Introduction to NCCL

12.1. Introduction to NCCL#

With the wide adoption of GPUs in high-performance computing, especially in deep learning and large model training, the needs for latency and bandwidth computing have become increasingly stringent and achieving efficient data transfer between multiple GPUs has become increasingly important. In GPU programming, data often needs to be copied between the CPU and GPU.

The existing tool, MPI, was initially designed for CPU clusters and does not fully adapt to the application scenarios of large-scale GPU clusters. For example, in traditional MPI, data transfer occurs between processes. But on a single-machine multi-GPU server, a large amount of data transfer is usually required between multiple GPUs. As shown in Fig. 12.1, GPU communication across multiple nodes may requires the following steps: first, data is copied from the GPU to the CPU, and then MPI is used for data sending and receiving. To better serve the needs of large-scale GPU clusters and deep learning applications, NVIDIA designed the NVIDIA Collective Communications Library (NCCL), which aims to address various issues encountered by MPI on large-scale GPU clusters.
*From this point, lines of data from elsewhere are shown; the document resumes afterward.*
DFT results

ZrSnS4 (P2/m), sheet, 3 layers; r2SCAN+rVV10; electron affinity χ: 6.41 eV
Si4C3Ge (#215), neutral interstitial Si (Si_i), 64-atom cell, from the pure elements; PBE+D3 (remark: doubtful: it includes the strain energy of another functional's geometry); formation enthalpy: 2.41 eV
PbFe2TiO6 (#146), neutral Fe vacancy defect (Vac_Fe) (site 1 of 2), 40-atom cell; PBE; net μ_spin per cell: 8 μ_B; maximum atom-resolved spin moment: 3.891 μ_B
BiSbSeTe2, I incorporated on the Te sublattice (I_Te) (site 2 of 4) in a sheet, 1 in 8; PBE+D3(BJ) (remark: doubtful: it includes the strain energy of another functional's geometry); ΔE_sub: 0.00 eV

Computed values

r2SCAN+rVV10 predicts that Rb2TeSe2 [Cmc21] has a rms displacement along one axis at 298 K (Rb) of 0.158 Å, a rms displacement along one axis at 298 K (Te) of 0.135 Å and a rms displacement along one axis at 298 K (Se) of 0.146 Å.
Computed values

Crystal, Symmetry, Theory, Result
tetragonal La₂SiTe, P4/mmm, r2SCAN+rVV10, formation energy -1.29 eV/atom
YTiGe3, P63/mmc, r²SCAN, absorptive part of the interband relative permittivity at 0.5 eV 30; absorptive part of the interband relative permittivity at 0.75 eV 30; absorptive part of the interband relative permittivity at 1 eV 26; absorptive part of the interband relative permittivity at 1.25 eV 33; absorptive part of the interband relative permittivity at 1.5 eV 26; absorptive part of the interband relative permittivity at 2 eV 20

../_images/mpi-wo-gpu-direct.svg — Fig. 12.1 First, copy the data from the GPU to the CPU, and then perform communication#

MPI and NCCL are not designed to replace each other. Many communication primitives in NCCL, such as point-to-point communication and collective communication, are influenced by MPI design. We can say that NCCL is an extension based on MPI, and it is more suitable for GPU cluster environments. Fig. 12.2 shows the communication primitives implemented by NCCL.

../_images/gpu-communication.svg — Fig. 12.2 Common communication primitives with NCCL implementation#

Similarly, other accelerator manufacturers have also proposed their own communication libraries, such as:

AMD provides RCCL (ROCm Communication Collectives Library) for ROCm
Huawei provides HCCL (Huawei Collective Communication Library)

These collective communication libraries are tailored for specific hardware, aiming to address communication challenges in specific cluster environments.

NCCL mainly provides C/C++ programming interfaces. For developers in the Python community who need to use NCCL, they can use PyTorch’s torch.distributed library. NCCL is also the recommended GPU parallel computing backend for PyTorch. This book will not delve into the usage details of torch.distributed, but will continue to use MPI to demonstrate various communication patterns involved in large model training and inference.